■ **Action item A**: According to the text on writing in Sudan, what is writing there said to be like?
■ **Action item B**: Decide whether each of these statements agrees with the text on writing in Sudan, answering yes or no and quoting the words that decide it: (i) In the metaphor, the current stands for social life. (ii) Sudan gives little value to the social activities described. (iii) Khalil Farah is a singer.
■ **Action item C**: List the three activities that the text on writing in Sudan names right after saying that the Sudanese person is "always immersed in social life".

By: Iman Ahmed Al-Khawad

It has been said that writing in Sudan is like sailing against the current. In this metaphor, the current is social life which continues with constant intensity throughout the seasons of the year.

The Sudanese person is always immersed in social life; consoling one for their loss, congratulating another for their achievement, or meeting others for a friendly gathering. Whereas these are normal human activities in other societies, in Sudan they are assigned enormous value and appreciation and those who seem less committed to them are deemed to have committed a great offense, to the point of damaging the “Sudanese social fabric” altogether. Although the singularity and exceptionality of these Sudanese customs that have presented an outlet at times of hardship and crisis, they can also be time consuming, exhausting and a waste of resources. And if this is true for the Sudanese person, it is more so for the Sudanese woman, who bears the additional burden of being subjected to a social system that requires her to adhere to specific models of feminine beauty that disrupt her hands and feet for long hours. As the famous Sudanese singer Khalil Farah cleverly whispered in the ears of Sudanese women, “you who have been embellished, women , your train has passed and  left you behind!”

■ **Supplied material**:
Cl1 -0.00030 -0.00054 0.00127
Cl2 -0.00123 0.00024 0.00241
Cl3 -0.00039 -0.00002 0.00057
Cl4 -0.00110 -0.00043 0.00167
Cl5 0.00078 0.00025 -0.00234
Cl6 0.00169 0.00018 -0.00044
Cl7 -0.00148 0.00180 -0.00225
Cl8 0.00072 0.00124 -0.00103
Cl9 0.00008 -0.00127 -0.00204
Cl10 0.00073 -0.00046 0.00160
Cl11 -0.00010 -0.00087 0.00158
Cl12 0.00114 0.00059 -0.00140
Ca1 -0.00058 -0.00092 -0.00372
Ca2 0.00163 0.00387 0.00161
Ca3 0.00119 0.00137 -0.00345
Ca4 -0.00145 -0.00123 0.00153
Ca5 0.00195 0.00198 0.00122
Ca6 -0.00036 -0.00769 0.00304
Ca7 -0.00135 0.00107 0.00098
Ca8 -0.00369 -0.00063 0.00468
Ca9 -0.00016 0.00221 -0.00224
Ca10 0.00465 0.00197 -0.00185
Ca11 0.00118 -0.00305 0.00185
Ca12 -0.00042 0.00493 -0.00168

Al8 moved by 0.00317 -0.01466 -0.00001; energy -59130.442703
O1 -0.00618 0.01326 -0.00043
O2 -0.00451 -0.07838 -0.04359
O3 0.00394 -0.01184 -0.00429
O4 0.00221 0.00801 0.00011
O5 -0.00198 -0.03919 0.00733
O6 -0.00006 0.00583 0.00079
O7 -0.00317 0.01410 0.00285
O8 0.06443 -0.12208 0.03248
O9 0.00468 0.00665 -0.00174
O10 -0.01013 0.00074 -0.00176
O11 0.00866 0.00904 -0.00488
O12 -0.01331 0.00426 -0.00005
Al1 -0.02954 -0.00050 -0.01168
Al2 -0.00388 -0.01133 0.00257
Al3 0.03047 0.00815 0.02687
Al4 0.00699 -0.00888 -0.00050
Al5 0.00190 -0.01170 -0.00208
Al6 -0.00352 -0.05597 -0.00292
Al7 0.02210 -0.03439 -0.02324
Al8 -0.08079 0.33246 -0.03737
Al9 -0.01145 0.00062 0.00818
Al10 0.01803 0.01221 -0.00098
Al11 -0.00188 -0.00844 0.00095
Al12 0.00103 -0.00829 0.00448
S1 0.00043 0.00458 -0.00296
S2 0.00256 0.00060 0.00661
S3 -0.00033 0.00061 0.00179
S4 -0.00041 -0.00331 -0.00664
S5 0.00219 0.00687 0.01114
S6 -0.00015 0.00250 -0.00061
S7 0.00612 -0.03498 0.04259
S8 -0.00255 0.00172 0.00687
S9 -0.00094 -0.00593 -0.00014
S10 0.00058 -0.00220 -0.00208
S11 -0.00049 0.00254 -0.00182
S12 0.00001 0.00281 -0.00028
Cl1 0.00109 0.00078 -0.00192
Cl2 -0.00075 -0.00109 0.00129
Cl3 -0.00102 0.00114 0.00165
Cl4 -0.00085 0.00002 0.00036
Cl5 0.00056 0.00115 -0.00111
Cl6 0.00139 -0.00164 0.00011
Cl7 -0.00056 -0.00083 -0.00024
Cl8 0.00053 -0.00094 -0.00055
Cl9 -0.00041 0.00254 -0.00109
Cl10 0.00031 -0.00074 -0.00005
Cl11 -0.00199 -0.00130 0.00010
Cl12 0.00153 0.00229 -0.00076
Ca1 0.00074 0.00198 -0.00016
Ca2 -0.00317 -0.00602 -0.00055
Ca3 0.00058 0.00360 -0.00031
Ca4 -0.00163 -0.00190 0.00045
Ca5 0.00147 -0.00439 0.00038
Ca6 0.00357 0.00949 -0.00117
Ca7 -0.00063 -0.00257 -0.00237
Ca8 0.00105 -0.00182 -0.00303
Ca9 -0.00125 -0.00096 0.00116
Ca10 -0.00467 -0.00163 0.00158
Ca11 0.00066 0.00622 -0.00289
Ca12 0.00239 -0.00354 0.00353

Al8 moved by -0.00205 -0.00226 0.01469; energy -59130.443074
O1 -0.00339 0.00490 0.00572
O2 0.00915 0.03411 0.06483
O3 -0.00275 0.00006 0.00211
O4 0.00296 0.00362 0.00479
O5 -0.05021 -0.02557 0.05059
O6 0.00058 0.00096 0.00373
O7 -0.00131 -0.00386 0.00744
O8 0.02083 -0.03245 0.04254
O9 -0.00478 -0.00600 0.00807
O10 -0.00068 0.00518 0.00331
O11 0.00139 0.00779 0.00227
O12 0.00334 -0.00473 0.01040
Al1 0.01570 0.01228 0.00301
Al2 -0.00138 0.00106 -0.01241
Al3 0.01734 -0.00821 0.00601
Al4 0.00330 -0.00580 -0.00881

■ **Exercise output A**: Sailing against the current.

■ **Exercise output B**: (i) Yes: "the current is social life". (ii) No: "in Sudan they are assigned enormous value and appreciation". (iii) Yes: "the famous Sudanese singer Khalil Farah".

■ **Exercise output C**:
- Consoling one for their loss
- Congratulating another for their achievement
- Meeting others for a friendly gathering